** EXERCISE OBJECTIVE **
Output only the lines below that start at the line containing "of formation -0.30" and end at the line containing "if imaginary) 56.96", with both ends kept.

============

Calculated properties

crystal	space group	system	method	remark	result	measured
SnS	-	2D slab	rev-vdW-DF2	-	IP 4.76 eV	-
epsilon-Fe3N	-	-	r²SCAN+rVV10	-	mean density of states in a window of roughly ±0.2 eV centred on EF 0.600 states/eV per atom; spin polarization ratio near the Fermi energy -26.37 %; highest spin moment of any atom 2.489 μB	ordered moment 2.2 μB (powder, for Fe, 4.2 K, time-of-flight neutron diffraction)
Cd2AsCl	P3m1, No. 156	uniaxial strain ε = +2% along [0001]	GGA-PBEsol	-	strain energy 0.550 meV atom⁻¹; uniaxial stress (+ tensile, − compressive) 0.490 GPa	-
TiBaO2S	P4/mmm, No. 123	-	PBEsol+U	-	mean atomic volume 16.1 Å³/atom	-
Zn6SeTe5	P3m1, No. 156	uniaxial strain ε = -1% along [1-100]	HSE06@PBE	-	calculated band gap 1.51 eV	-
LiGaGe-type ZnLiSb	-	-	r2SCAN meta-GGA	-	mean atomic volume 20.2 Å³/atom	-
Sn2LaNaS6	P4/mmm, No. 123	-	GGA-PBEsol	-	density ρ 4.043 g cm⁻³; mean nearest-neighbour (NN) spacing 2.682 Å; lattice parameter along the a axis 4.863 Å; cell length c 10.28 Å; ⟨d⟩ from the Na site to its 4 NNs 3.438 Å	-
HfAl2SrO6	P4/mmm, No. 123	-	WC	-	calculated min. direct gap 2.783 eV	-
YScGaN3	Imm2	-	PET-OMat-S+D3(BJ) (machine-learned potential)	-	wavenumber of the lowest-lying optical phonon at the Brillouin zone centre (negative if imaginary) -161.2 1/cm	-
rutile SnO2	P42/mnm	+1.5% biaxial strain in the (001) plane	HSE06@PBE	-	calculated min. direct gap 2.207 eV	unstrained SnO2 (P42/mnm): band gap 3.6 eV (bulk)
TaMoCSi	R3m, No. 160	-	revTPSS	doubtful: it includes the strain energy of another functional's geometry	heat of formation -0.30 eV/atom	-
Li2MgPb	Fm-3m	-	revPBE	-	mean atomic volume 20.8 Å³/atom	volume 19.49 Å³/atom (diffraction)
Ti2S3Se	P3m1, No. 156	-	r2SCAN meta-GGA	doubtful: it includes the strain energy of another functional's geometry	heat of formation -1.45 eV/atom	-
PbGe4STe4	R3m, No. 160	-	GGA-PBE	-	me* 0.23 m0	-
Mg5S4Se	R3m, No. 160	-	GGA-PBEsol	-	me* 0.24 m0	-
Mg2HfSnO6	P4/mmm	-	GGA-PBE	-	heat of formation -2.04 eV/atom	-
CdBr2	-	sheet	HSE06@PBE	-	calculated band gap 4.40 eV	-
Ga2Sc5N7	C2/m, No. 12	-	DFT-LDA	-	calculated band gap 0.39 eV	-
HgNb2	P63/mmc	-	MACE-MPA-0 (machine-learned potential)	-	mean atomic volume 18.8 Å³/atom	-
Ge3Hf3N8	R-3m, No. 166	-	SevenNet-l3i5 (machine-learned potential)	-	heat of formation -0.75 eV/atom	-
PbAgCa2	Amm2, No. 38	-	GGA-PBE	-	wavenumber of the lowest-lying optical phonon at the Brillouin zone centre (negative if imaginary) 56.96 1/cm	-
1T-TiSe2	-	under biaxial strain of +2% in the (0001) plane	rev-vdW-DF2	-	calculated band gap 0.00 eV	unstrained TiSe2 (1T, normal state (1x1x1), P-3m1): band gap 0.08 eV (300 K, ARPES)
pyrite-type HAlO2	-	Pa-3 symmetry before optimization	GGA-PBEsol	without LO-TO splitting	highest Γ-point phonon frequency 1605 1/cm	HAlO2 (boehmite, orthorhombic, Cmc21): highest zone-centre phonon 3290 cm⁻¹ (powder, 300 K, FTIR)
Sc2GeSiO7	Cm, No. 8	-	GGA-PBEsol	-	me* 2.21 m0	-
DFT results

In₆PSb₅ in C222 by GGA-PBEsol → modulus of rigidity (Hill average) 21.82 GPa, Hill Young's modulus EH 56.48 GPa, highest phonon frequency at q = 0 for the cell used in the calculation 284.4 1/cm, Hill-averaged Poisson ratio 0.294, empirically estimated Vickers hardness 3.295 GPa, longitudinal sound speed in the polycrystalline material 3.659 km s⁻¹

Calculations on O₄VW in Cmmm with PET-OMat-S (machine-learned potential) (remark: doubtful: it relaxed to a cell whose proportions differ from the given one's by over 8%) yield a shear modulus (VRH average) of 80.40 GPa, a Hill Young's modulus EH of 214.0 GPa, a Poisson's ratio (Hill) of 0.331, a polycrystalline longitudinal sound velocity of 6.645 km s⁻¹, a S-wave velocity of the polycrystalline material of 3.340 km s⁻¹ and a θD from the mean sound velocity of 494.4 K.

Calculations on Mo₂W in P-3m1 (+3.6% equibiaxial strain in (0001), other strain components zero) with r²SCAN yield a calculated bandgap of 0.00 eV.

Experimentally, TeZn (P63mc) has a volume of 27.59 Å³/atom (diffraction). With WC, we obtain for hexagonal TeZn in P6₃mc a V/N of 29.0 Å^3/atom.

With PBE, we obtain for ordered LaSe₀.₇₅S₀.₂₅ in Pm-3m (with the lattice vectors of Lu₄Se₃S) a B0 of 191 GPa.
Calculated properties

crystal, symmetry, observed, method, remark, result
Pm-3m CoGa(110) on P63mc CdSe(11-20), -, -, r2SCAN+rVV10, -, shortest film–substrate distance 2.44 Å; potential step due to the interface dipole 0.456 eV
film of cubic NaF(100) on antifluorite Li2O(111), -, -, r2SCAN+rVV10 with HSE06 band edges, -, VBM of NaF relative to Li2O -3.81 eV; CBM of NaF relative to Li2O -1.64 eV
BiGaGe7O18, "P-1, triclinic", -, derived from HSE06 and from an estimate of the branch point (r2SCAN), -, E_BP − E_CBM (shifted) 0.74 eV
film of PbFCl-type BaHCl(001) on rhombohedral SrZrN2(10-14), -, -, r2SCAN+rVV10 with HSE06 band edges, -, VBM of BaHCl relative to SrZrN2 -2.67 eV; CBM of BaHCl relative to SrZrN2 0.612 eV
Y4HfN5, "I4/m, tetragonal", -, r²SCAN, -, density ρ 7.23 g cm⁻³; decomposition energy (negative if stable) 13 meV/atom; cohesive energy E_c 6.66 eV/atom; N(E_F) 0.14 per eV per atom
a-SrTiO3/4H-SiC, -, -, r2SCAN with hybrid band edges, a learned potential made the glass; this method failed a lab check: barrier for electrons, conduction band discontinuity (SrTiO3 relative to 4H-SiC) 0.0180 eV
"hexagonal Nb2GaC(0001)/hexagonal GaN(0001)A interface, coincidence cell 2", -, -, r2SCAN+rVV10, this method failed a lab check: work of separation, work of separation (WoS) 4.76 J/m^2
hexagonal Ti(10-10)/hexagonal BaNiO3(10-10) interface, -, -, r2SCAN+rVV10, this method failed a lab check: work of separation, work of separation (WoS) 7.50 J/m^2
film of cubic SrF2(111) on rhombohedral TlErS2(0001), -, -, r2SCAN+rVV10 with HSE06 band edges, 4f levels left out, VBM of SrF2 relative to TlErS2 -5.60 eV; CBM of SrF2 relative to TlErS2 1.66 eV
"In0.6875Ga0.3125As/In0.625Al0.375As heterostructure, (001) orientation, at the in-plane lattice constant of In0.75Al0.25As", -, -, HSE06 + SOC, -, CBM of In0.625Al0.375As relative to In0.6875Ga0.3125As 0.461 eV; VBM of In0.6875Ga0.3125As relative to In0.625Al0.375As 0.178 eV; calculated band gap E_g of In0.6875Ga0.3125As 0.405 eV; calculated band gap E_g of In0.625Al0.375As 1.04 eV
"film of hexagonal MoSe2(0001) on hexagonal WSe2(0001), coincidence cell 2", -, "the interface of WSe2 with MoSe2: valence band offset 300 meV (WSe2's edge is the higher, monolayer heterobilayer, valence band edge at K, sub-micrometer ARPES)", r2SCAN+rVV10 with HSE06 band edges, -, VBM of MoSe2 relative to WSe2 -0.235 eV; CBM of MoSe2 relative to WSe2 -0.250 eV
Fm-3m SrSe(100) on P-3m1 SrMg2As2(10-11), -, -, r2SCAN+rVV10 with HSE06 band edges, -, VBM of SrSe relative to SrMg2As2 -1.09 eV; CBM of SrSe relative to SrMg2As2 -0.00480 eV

============

** EXERCISE ANSWER **
TaMoCSi	R3m, No. 160	-	revTPSS	doubtful: it includes the strain energy of another functional's geometry	heat of formation -0.30 eV/atom	-
Li2MgPb	Fm-3m	-	revPBE	-	mean atomic volume 20.8 Å³/atom	volume 19.49 Å³/atom (diffraction)
Ti2S3Se	P3m1, No. 156	-	r2SCAN meta-GGA	doubtful: it includes the strain energy of another functional's geometry	heat of formation -1.45 eV/atom	-
PbGe4STe4	R3m, No. 160	-	GGA-PBE	-	me* 0.23 m0	-
Mg5S4Se	R3m, No. 160	-	GGA-PBEsol	-	me* 0.24 m0	-
Mg2HfSnO6	P4/mmm	-	GGA-PBE	-	heat of formation -2.04 eV/atom	-
CdBr2	-	sheet	HSE06@PBE	-	calculated band gap 4.40 eV	-
Ga2Sc5N7	C2/m, No. 12	-	DFT-LDA	-	calculated band gap 0.39 eV	-
HgNb2	P63/mmc	-	MACE-MPA-0 (machine-learned potential)	-	mean atomic volume 18.8 Å³/atom	-
Ge3Hf3N8	R-3m, No. 166	-	SevenNet-l3i5 (machine-learned potential)	-	heat of formation -0.75 eV/atom	-
PbAgCa2	Amm2, No. 38	-	GGA-PBE	-	wavenumber of the lowest-lying optical phonon at the Brillouin zone centre (negative if imaginary) 56.96 1/cm	-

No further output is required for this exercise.